SIPTU calls for St Vincent's Care staff to be taken out of "limbo"

SIPTU calls for St Vincent's Care staff to be taken out of "limbo"
SIPTU are demanding intervention for the workers in St Vincent's Centre.

St Vincent's Care Centre is a residential facility for women of varying ages with mild to medium intellectual disabilities.

In March 2017, the company who ran the centre withdrew from service delivery. 

That company was established by the Sisters of Charity.

The HSE was required under Section 64.4 of the Health Act to take on service delivery on an interim basis, pending a transfer to a suitable disability service provider.

SIPTU says that The Cope Foundation is willing to take over the running of the centre, however, an ongoing dispute has prevented this from happening.

According to Sharon Cregan, SIPTU Health Divison Organiser, "there has been a dispute over who the staff's employer is since March 2017."

"Because the religious order was de-registered as the service provider, the HSE was legally required to step in as the default provider."

"Tax is being deducted from the staff's wages, but they have no access to social welfare, unemployment benefit, maternity leave and disability allowance."

"They are also not entitled to optical and dental benefits under the PRSI contributions scheme, despite paying PRSI."

"Staff pension contributions are being deducted from the staff's salaries, but staff are being advised by their pension scheme administrator that their scheme is 'closed off'," said Sharon.

SIPTU is calling on the Office of the Revenue Commissioners to intervene. 

"This facility is under Section 39, and there is an ongoing dispute over who is the legal 'employer' of these workers," said Sharon. 

"It is our understanding that there is a case before the High Court in respect of defining the 'actual employer' since the religious order stood down."

Section 39 organisations provide health services that are similar to HSE services. According to the HSE website, "they usually have charitable status and are also often registered companies... the staff of Section 39 organisations are not public servants, and Section 39 organisations are responsible for determining the salaries and terms and conditions of their staff."

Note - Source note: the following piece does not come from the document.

First-principles data

Calculations on SnNi5 (space group Cmmm) ((001) plane strained biaxially by +3%) with r2SCAN yield a lattice constant a of 3.787 angstrom, a cell parameter along the b axis of 10.93 angstrom, a c-axis length of 3.497 angstrom, a D_calc of 9.457 g cm⁻³, an average nearest-neighbor distance of 2.468 angstrom and a smallest first-neighbour distance of nickel of 2.416 angstrom.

In a statement to The Echo, the HSE said: "The company running St Vincent’s Centre withdrew from service provision in March 2017. The HSE/Cork Kerry Community Healthcare was then required under law (Section 64 of the Health Act 2007) to take on responsibility for the centre on an interim basis, pending a transfer to a suitable disability service provider."

"At all times, we have worked to provide stability and continuity for the vulnerable residents and the staff who look after them."

"We are pleased that COPE is to take over the running of the centre, as this is a positive move for both residents and staff, bringing certainty and stability and providing opportunities for the future. Work is continuing on the processes required to bring this transfer about."

"Notwithstanding the fact that under the Health Act our involvement has been on a temporary basis, we have also worked to engage with all stakeholders, including the Revenue Commissioners."

"Although our involvement is on an interim basis, we have worked to address many of the challenging legacy issues at St Vincent’s, unfortunately some remain outstanding."

"We are very conscious of the impact of the current situation in both residents and staff, which arises from the withdrawal of the company in 2017. We continue to make every effort to engage with the Sisters of Charity and their representatives to resolve the outstanding issues for residents and staff."